Mumbai: Indian equities struck a positive note early in the new year, with the Nifty 50 scaling record highs on the second trading day of 2026, amid optimism around December-quarter earnings and expectations of a pro-growth Union budget.
On Friday, Nifty 50 settled at 26,328.55, up 0.7%. Sensex ended 0.7% higher at 85,762.01, then shy of hitting its closing all-time high of 85,836.12 hit on 26 September.
Gains in HDFC Bank, ICICI Bank and Reliance Industries drove the benchmark indices higher. Financial services, oil and gas, and information technology stocks did most of the heavy lifting, with the Bank Nifty also scaling a record close of 60,150.95.
“Sector outcomes in 2026 are likely to be driven by earnings visibility rather than narratives,” pointed out Kalpen Parekh, managing director and chief executive officer, DSP Mutual Fund.
Domestic investment and manufacturing-linked segments such as capital goods, select industrials, and engineering businesses continue to offer reasonable visibility, backed by multi-year order books and public capex. Financials remain a core portfolio holding, he said.
By contrast, sectors more exposed to global growth or commodity price swings could face pressure if demand weakens or costs become volatile, Parekh said.
Market direction will now hinge on the quality and breadth of earnings growth, the flow of global liquidity into India, the pace of domestic capital expenditure, and how valuations compare, market participants said.
While concerns around valuations and foreign flows continue to Weigh on sentiment, all-time low corporate leverage, stable return on equity and steady domestic inflows have limited sharp and prolonged corrections, Parekh noted.
On capital flows, he said India’s structural appeal remains intact. Domestic savings continue to play a stabilizing role, reducing dependence on foreign flows. “While global investors may remain selective in the near term, India’s long-term relevance in global portfolios has not diminished.”
“The upcoming budget appears growth-oriented, and the GST cut’s positive impact from October-November may be reflected in December corporate results, providing a tailwind,” founder of Abakkus Asset Manager, Sunil Singhania, told. mint in an interview.
Trailing peers
In 2025, the Nifty 50 delivered a modest 12% return, trailing its Asian peers—South Korea’s Kospi surged 79%, Japan’s Nikkei 225 rose 28.6%, Hong Kong’s Hang Seng gained 32.5%, and Taiwan added 29%.

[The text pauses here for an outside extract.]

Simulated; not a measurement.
{"series": "The ions of ScCpₙ, in the gas", "what_changes": "the number of Cp ligands, n", "about": "These values are gathered from the members' own records, and the series may have further members that aren't given here. A pair of members is compared in the methods that have both. The methods disagree on it if two put it in opposite orders, each by more than any stated margin, and it's otherwise too close to tell if one is within that margin. Signs are counted likewise. A percentage is null where the mean size is within the margin. Agreement between methods doesn't show that they're right.", "quantities": [{"quantity": "the vertical ionisation energy, in eV", "methods_and_checks": ["Single points in PySCF, in a triple-zeta basis with diffuse functions (quadruple zeta for CCSD(T)), on ωB97X-D3(BJ) structures, with a shared spin–orbit shift and, unless the value is vertical, zero-point energy. A member may never have been made. The check that follows covers only the members that are marked as within it. On 24 measured vertical ionisation energies of transition metals' compounds (d⁰ and d¹⁰ halides and oxides, metallocenes and two carbonyls), ωB97M-V is off by a mean of 0.22 eV (2.3%), which passes the limit of 5% that was set beforehand, as do its trends."], "members": [{"member": "ScCp", "ωB97M-V": 5.38, "PBE0-D3(BJ)": 5.51, "r²SCAN-D4": 5.54, "B2GP-PLYP-D3(BJ)": 5.5, "CCSD(T)": 5.58}, {"member": "ScCp2", "ωB97M-V": 5.27, "PBE0-D3(BJ)": 5.27, "r²SCAN-D4": 5.31, "B2GP-PLYP-D3(BJ)": 5.09}, {"member": "ScCp3", "ωB97M-V": 6.96, "PBE0-D3(BJ)": 6.64, "r²SCAN-D4": 6.52, "B2GP-PLYP-D3(BJ)": 6.73}], "agreement": {"margin": 0.05, "all methods": {"on_each_member's_sign": {"agree": 3, "disagree": 0}, "on_each_pair's_order": {"agree": 3, "disagree": 0}}, "PBE0-D3(BJ) against ωB97M-V": {"on_each_member's_sign": {"agree": 3, "disagree": 0}, "on_each_pair's_order": {"agree": 3, "disagree": 0}, "mean_difference": -0.0633, "mean_absolute_difference_as_percent_of_the_mean_size": 2.6, "mean_absolute_difference_in_changes_between_members_as_percent_of_their_mean_size": 26.6}, "r²SCAN-D4 against ωB97M-V": {"on_each_member's_sign": {"agree": 3, "disagree": 0}, "on_each_pair's_order": {"agree": 3, "disagree": 0}, "mean_difference": -0.08, "mean_absolute_difference_as_percent_of_the_mean_size": 3.6, "mean_absolute_difference_in_changes_between_members_as_percent_of_their_mean_size": 35.5}, "B2GP-PLYP-D3(BJ) against ωB97M-V": {"on_each_member's_sign": {"agree": 3, "disagree": 0}, "on_each_pair's_order": {"agree": 3, "disagree": 0}, "mean_difference": -0.0967, "mean_absolute_difference_as_percent_of_the_mean_size": 3.0, "mean_absolute_difference_in_changes_between_members_as_percent_of_their_mean_size": 20.7}}}, {"quantity": "the adiabatic ionisation energy, in eV", "methods_and_checks": ["Single points in PySCF, in a triple-zeta basis with diffuse functions (quadruple zeta for CCSD(T)), on ωB97X-D3(BJ) structures, with a shared spin–orbit shift and, unless the value is vertical, zero-point energy. A member may never have been made. The check that follows covers only the members that are marked as within it. On 23 measured adiabatic ionisation energies of transition metals' compounds (small oxides, carbonyls, Cp compounds and three monofluorides), ωB97M-V is off by a mean of 0.22 eV (2.9%), which passes the limit of 5% that was set beforehand, as do its trends."], "members": [{"member": "ScCp", "ωB97M-V": 5.33, "PBE0-D3(BJ)": 5.45, "r²SCAN-D4": 5.5, "B2GP-PLYP-D3(BJ)": 5.46, "CCSD(T)": 5.51}, {"member": "ScCp2", "ωB97M-V": 5.19, "PBE0-D3(BJ)": 5.16, "r²SCAN-D4": 5.17, "B2GP-PLYP-D3(BJ)": 5.04}, {"member": "ScCp3", "ωB97M-V": 6.81, "PBE0-D3(BJ)": 6.52, "r²SCAN-D4": 6.43, "B2GP-PLYP-D3(BJ)": 6.6}], "agreement": {"margin": 0.05, "all methods": {"on_each_member's_sign": {"agree": 3, "disagree": 0}, "on_each_pair's_order": {"agree": 3, "disagree": 0}}, "PBE0-D3(BJ) against ωB97M-V": {"on_each_member's_sign": {"agree": 3, "disagree": 0}, "on_each_pair's_order": {"agree": 3, "disagree": 0}, "mean_difference": -0.0667, "mean_absolute_difference_as_percent_of_the_mean_size": 2.5, "mean_absolute_difference_in_changes_between_members_as_percent_of_their_mean_size": 25.3}, "r²SCAN-D4 against ωB97M-V": {"on_each_member's_sign": {"agree": 3, "disagree": 0}, "on_each_pair's_order": {"agree": 3, "disagree": 0}, "mean_difference": -0.0767, "mean_absolute_difference_as_percent_of_the_mean_size": 3.3, "mean_absolute_difference_in_changes_between_members_as_percent_of_their_mean_size": 34.0}, "B2GP-PLYP-D3(BJ) against ωB97M-V": {"on_each_member's_sign": {"agree": 3, "disagree": 0}, "on_each_pair's_order": {"agree": 3, "disagree": 0}, "mean_difference": -0.0767, "mean_absolute_difference_as_percent_of_the_mean_size": 2.8, "mean_absolute_difference_in_changes_between_members_as_percent_of_their_mean_size": 21.0}}}, {"quantity": "the adiabatic electron affinity, in eV", "methods_and_checks": ["Single points in PySCF, in a triple-zeta basis with diffuse functions (quadruple zeta for CCSD(T)), on ωB97X-D3(BJ) structures, with a shared spin–orbit shift and, unless the value is vertical, zero-point energy. A member may never have been made. On 35 measured adiabatic electron affinities of transition metals' compounds (mostly oxides and carbonyls, with only two halides), ωB97M-V is off by a mean of 0.21 eV (9.9%), which passes the limit of 12% that was set beforehand, as do its trends. That is provisional, since 1 more, among the largest, hadn't ended."], "members": [{"member": "ScCp", "ωB97M-V": 0.66, "PBE0-D3(BJ)": 0.54, "r²SCAN-D4": 0.53, "B2GP-PLYP-D3(BJ)": 0.63, "CCSD(T)": 0.82}, {"member": "ScCp2", "note": "In ωB97M-V the anion lies above the neutral and a free electron, so it's at best metastable. ScCp2⁻ holds its electron so weakly that more diffuse functions might bind it markedly more. The singlet of ScCp2⁻ lies too close to its triplet to be sure of its spin.", "ωB97M-V": -0.15, "PBE0-D3(BJ)": 0.08, "r²SCAN-D4": 0.22, "B2GP-PLYP-D3(BJ)": -0.06}, {"member": "ScCp3", "ωB97M-V": 0.66, "PBE0-D3(BJ)": 0.6, "r²SCAN-D4": 0.67, "B2GP-PLYP-D3(BJ)": 0.44}], "agreement": {"margin": 0.05, "all methods": {"on_each_member's_sign": {"agree": 2, "disagree": 1}, "on_each_pair's_order": {"agree": 2, "disagree": 1}}, "PBE0-D3(BJ) against ωB97M-V": {"on_each_member's_sign": {"agree": 2, "disagree": 1}, "on_each_pair's_order": {"agree": 2, "disagree": 0, "too_close_to_tell": 1}, "mean_difference": 0.0167, "mean_absolute_difference_as_percent_of_the_mean_size": 27.9, "mean_absolute_difference_in_changes_between_members_as_percent_of_their_mean_size": 43.2}, "r²SCAN-D4 against ωB97M-V": {"on_each_member's_sign": {"agree": 2, "disagree": 1}, "on_each_pair's_order": {"agree": 2, "disagree": 0, "too_close_to_tell": 1}, "mean_difference": 0.0833, "mean_absolute_difference_as_percent_of_the_mean_size": 34.7, "mean_absolute_difference_in_changes_between_members_as_percent_of_their_mean_size": 61.7}, "B2GP-PLYP-D3(BJ) against ωB97M-V": {"on_each_member's_sign": {"agree": 3, "disagree": 0}, "on_each_pair's_order": {"agree": 2, "disagree": 0, "too_close_to_tell": 1}, "mean_difference": -0.0533, "mean_absolute_difference_as_percent_of_the_mean_size": 23.1, "mean_absolute_difference_in_changes_between_members_as_percent_of_their_mean_size": 38.3}}}, {"quantity": "the peak of the total cross section for ionisation by electrons, in Å²", "methods_and_checks": ["The binary-encounter-Bethe (BEB) model, on Hartree–Fock orbitals from PySCF, with core potentials beyond Ne. On 1 measured peak cross section of a transition metal's compound, BEB is off by 0.30 Å² (2.0%), but that is too few to judge."], "members": [{"member": "ScCp", "BEB": 15.6}, {"member": "ScCp2", "BEB": 26.0}, {"member": "ScCp3", "BEB": 36.1}]}, {"quantity": "the mean static electronic polarisability, in Å³", "methods_and_checks": ["ωB97M-V without its VV10 term, in PySCF, with all electrons in x2c-TZVPPall and diffuse functions. The polarisability is the electronic part alone, from the dipole in small static fields. The check that follows covers only the members that are marked as within it. On 16 measured polarisabilities (of hydrides, halides, three metallocenes and OsO4), ωB97M-V is off by a mean of 0.31 Å³ (3.6%), which passes the limit of 6% that was set beforehand, as do its trends."], "members": [{"member": "ScCp", "ωB97M-V": 24.1}, {"member": "ScCp2", "ωB97M-V": 20.4}, {"member": "ScCp3", "ωB97M-V": 27.8}]}]}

According to Aniruddha Sarkar, co-founder and chief investment officer of asset management company Equinova Investment Managers, India could be poised for a reversal of last year’s underperformance against global peers in 2026.
“From being in the bottom decile in 2025, we could see India being in the top quartile in 2026,” Sarkar said.
He attributed last year’s divergence to global capital chasing the artificial intelligence theme, which lifted valuations across several emerging markets. If that momentum cools, a correction could follow, potentially redirecting capital towards India, which is more driven by domestic consumption and capex and less exposed to the AI cycle, he said.
Another driver for Indian markets in 2026 could be the India-US trade deal. “The India-US trade deal is more of a question of ‘when’ rather than ‘if’,” Sarkar said, adding that once announced, it would strengthen market momentum.
Even if foreign investors’ participation remains tepid, “domestic flows alone are strong enough to keep the market moving higher,” he added.
Note of caution
Some market watchers, however, warn that emerging markets may be approaching a phase of correction after their recent run-up.
Over the past four months, global investors have been deploying capital into EMs in a highly correlated manner, said Elara Capital in a 19 December report. This is reflected in the sharp rise in the indicator that measures the percentage of emerging market countries experiencing simultaneous inflow momentum, which has been trending higher since May 2025.
“Historically, similar peaks in correlation – in March 2018 and October 2021, when the indicator reached the 85-90% zone – were followed by meaningful EM corrections, suggesting that the current phase warrants close monitoring,” the report said. The brokerage noted that the current reading of the indicator stands at 70%.
Bernstein, in its January 2 report also struck a cautious note. “It’s the year that promises many things: few rate cuts, a slight return of private capex, and a tentative trade deal – but we believe these “little bits of everything” do not carry enough momentum to keep the India story at heights we’ve been used to seeing.”
The foreign brokerage house has trimmed its stance on India to neutral, not because the story has turned negative, “but because it might be a bit quieter than one we’ve seen before”.